We now need your general approval of the direction of the study as summarized in the attached Executive Summary. (The full study is 50 pages [Page 170] long and is also available if you want to see it.) We also need you to resolve the one remaining difference within the Department, which concerns East-West Economic Relations. EB has cleared on this section but believes Western trade and economic policies will have only marginal effects on Soviet behavior, might push the Soviets into a more autarkic position, and could engender some discord with allies reluctant to support a program of tough new controls which are not directly related to security concerns. EUR, S/P and PM recognize these potential problems but believe the nature of the Soviet threat requires improved US and Allied efforts to reduce Soviet access to militarily relevant products and technologies as well as subsidized credits. The study acknowledges that improved allied behavior in this area will be evolutionary and must be managed in such a way as to avoid serious allied discord.

The attached study provides the essential elements of a strategy to guide our East-West relations. But the future is uncertain, and we will have to adapt to events as well as to Soviet and Allied reactions. Therefore, we recommend that a Standing IG on East-West relations, chaired by EUR, be established to monitor the implementation of our strategy and to adjust particular elements of it over time.

=-=-=-=-=

> **Your task**:
List the three things that, according to the text on the East-West relations study, EB believes about Western trade and economic policies.

> **Information supplied**:

=-=-=-=-=

0.3438], ["N", 0.4563, 0.935, 0.789], ["Ga", 0.7289, 0.8481, 0.3014], ["O", 0.0921, 0.4454, 0.3989], ["O", 0.5929, 0.0758, 0.4022], ["Ga", 0.7112, 0.874, 0.5871], ["O", 0.6509, 0.374, 0.6202], ["O", 0.1355, 0.4927, 0.7772], ["Si", 0.9939, 0.5038, 0.7678], ["Si", 0.2315, 0.2716, 0.6189], ["N", 0.2712, 0.5801, 0.4796], ["O", 0.9502, 0.0094, 0.8363], ["Si", 0.2516, 0.7058, 0.513], ["Si", 0.2102, 0.2249, 0.3221], ["Ga", 0.9837, 0.7661, 0.7086], ["Si", 0.6337, 0.0168, 0.6518], ["Si", 0.4876, 0.9208, 0.27], ["O", 0.0634, 0.764, 0.6407], ["O", 0.1396, 0.1509, 0.578], ["Si", 0.5265, 0.0676, 0.7461], ["O", 0.4688, 0.4267, 0.8075], ["Ga", 0.1318, 0.054, 0.8281], ["O", 0.8919, 0.8258, 0.3454], ["O", 0.8525, 0.5607, 0.3009], ["Ga", 0.7103, 0.8097, 0.466], ["Si", 0.5184, 0.307, 0.577], ["Si", 0.2011, 0.753, 0.6222], ["O", 0.308, 0.2195, 0.8577], ["O", 0.7858, 0.3558, 0.3817], ["O", 0.9113, 0.0704, 0.5287], ["O", 0.2483, 0.6867, 0.8481], ["N", 0.5805, 0.8845, 0.3125], ["O", 0.8165, 0.1887, 0.4644], ["O", 0.2622, 0.4456, 0.8561], ["O", 0.994, 0.4399, 0.4911], ["Si", 0.9303, 0.1359, 0.4717], ["Ga", 0.9564, 0.4729, 0.2732], ["Ga", 0.5289, 0.5764, 0.7596], ["Ga", 0.7056, 0.5359, 0.2566], ["O", 0.9062, 0.3847, 0.7256], ["O", 0.6591, 0.3556, 0.2371], ["N", 0.7579, 0.435, 0.4656], ["N", 0.1025, 0.3, 0.3105], ["Ga", 0.794, 0.8375, 0.8283], ["O", 0.3554, 0.9201, 0.3025], ["N", 0.0148, 0.666, 0.7571], ["O", 0.0897, 0.7766, 0.3082], ["Ga", 0.3925, 0.6445, 0.4234], ["H", 0.2427, 0.1115, 0.2543], ["H", 0.9659, 0.0173, 0.2681], ["H", 0.7992, 0.7103, 0.1897], ["H", 0.0043, 0.6568, 0.2149], ["H", 0.6885, 0.9672, 0.8672], ["H", 0.565, 0.2589, 0.8938], ["H", 0.8858, 0.1713, 0.8642], ["H", 0.8976, 0.5403, 0.929]]}, "structure_after_r2scan": {"lattice_angstrom": [[11.0, 0.0, 0.0], [-5.5, 9.526, 0.0], [0.0, 0.0, 26.684]], "sites_fractional": [["Mo", 0.1577, 0.6704, 0.0614], ["S", 0.8235, 0.3347, 0.005], ["S", 0.8232, 0.3369, 0.1214], ["Mo", 0.3229, 0.0034, 0.0613], ["S", 0.9902, 0.67, 0.0035], ["S", 0.9913, 0.6718, 0.1191], ["Mo", 0.1561, 0.17, 0.0619], ["S", 0.8225, 0.8376, 0.0028], ["S", 0.8233, 0.8378, 0.1194], ["Mo", 0.3234, 0.5036, 0.0617], ["S", 0.99, 0.1713, 0.0034], ["S", 0.9898, 0.1695, 0.1209], ["Mo", 0.4899, 0.8369, 0.0618], ["S", 0.156, 0.5024, 0.0033], ["S", 0.1581, 0.5049, 0.1206], ["Mo", 0.489, 0.3364, 0.0616], ["S", 0.1567, 0.0045, 0.0027], ["S", 0.1563, 0.0029, 0.1201], ["Mo", 0.6559, 0.6703, 0.0615], ["S", 0.3221, 0.3363, 0.0032], ["S", 0.323, 0.3367, 0.1204], ["Mo", 0.823, 0.0044, 0.0616], ["S", 0.4895, 0.6704, 0.003], ["S", 0.4899, 0.6703, 0.1204], ["Mo", 0.6562, 0.1695, 0.0627], ["S", 0.3239, 0.837, 0.0028], ["S", 0.323, 0.8374, 0.1201], ["Mo", 0.8229, 0.5029, 0.0622], ["S", 0.4909, 0.1704, 0.0031], ["S", 0.4882, 0.1696, 0.1204], ["Mo", 0.99, 0.8378, 0.0611], ["S", 0.6569, 0.5037, 0.0038], ["S", 0.6548, 0.5027, 0.1201], ["Mo", 0.9904, 0.3368, 0.0628], ["S", 0.6562, 0.0041, 0.0033], ["S", 0.6564, 0.0026, 0.1207], ["Ga", 0.5462, 0.8294, 0.7927], ["Si", 0.0649, 0.1057, 0.7194], ["Ga", 0.8425, 0.4259, 0.59], ["O", 0.6474, 0.7991, 0.5289], ["Ga", 0.2166, 0.7251, 0.2713], ["Si", 0.7037, 0.1906, 0.3648], ["Si", 0.4416, 0.9864, 0.5675], ["Si", 0.92, 0.1858, 0.2995], ["O", 0.0599, 0.9299, 0.517], ["O", 0.3953, 0.3153, 0.6051], ["O", 0.9503, 0.162, 0.7258], ["N", 0.1848, 0.0806, 0.2863], ["Si", 0.7323, 0.5311, 0.5089], ["Ga", 0.28, 0.8496, 0.8178], ["Si", 0.2567, 0.5594, 0.8186], ["O", 0.7629, 0.2904, 0.5438], ["N", 0.6809, 0.8902, 0.6526], ["O", 0.408, 0.6326, 0.789], ["O", 0.8292, 0.1562, 0.352], ["Si", 0.2194, 0.8274, 0.4226], ["O", 0.3422, 0.8023, 0.403], ["Ga", 0.228, 0.9677, 0.325], ["O", 0.6999, 0.1375, 0.7562], ["N", 0.4532, 0.1701, 0.7512], ["N", 0.6171, 0.3087, 0.8609], ["O", 0.9118, 0.6245, 0.3919], ["O", 0.77, 0.1721, 0.6625], ["O", 0.587, 0.0087, 0.5925], ["O", 0.9209, 0.478, 0.8226], ["N", 0.97, 0.9278, 0.7138], ["O", 0.3766, 0.3318, 0.3173], ["Ga", 0.8923, 0.7241, 0.6093], ["Ga", 0.0209, 0.9732, 0.391], ["N", 0.8559,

=-=-=-=-=

> **Response box**:
- They will have only marginal effects on Soviet behavior.
- They might push the Soviets into a more autarkic position.
- They could engender some discord with allies reluctant to support a program of tough new controls which are not directly related to security concerns.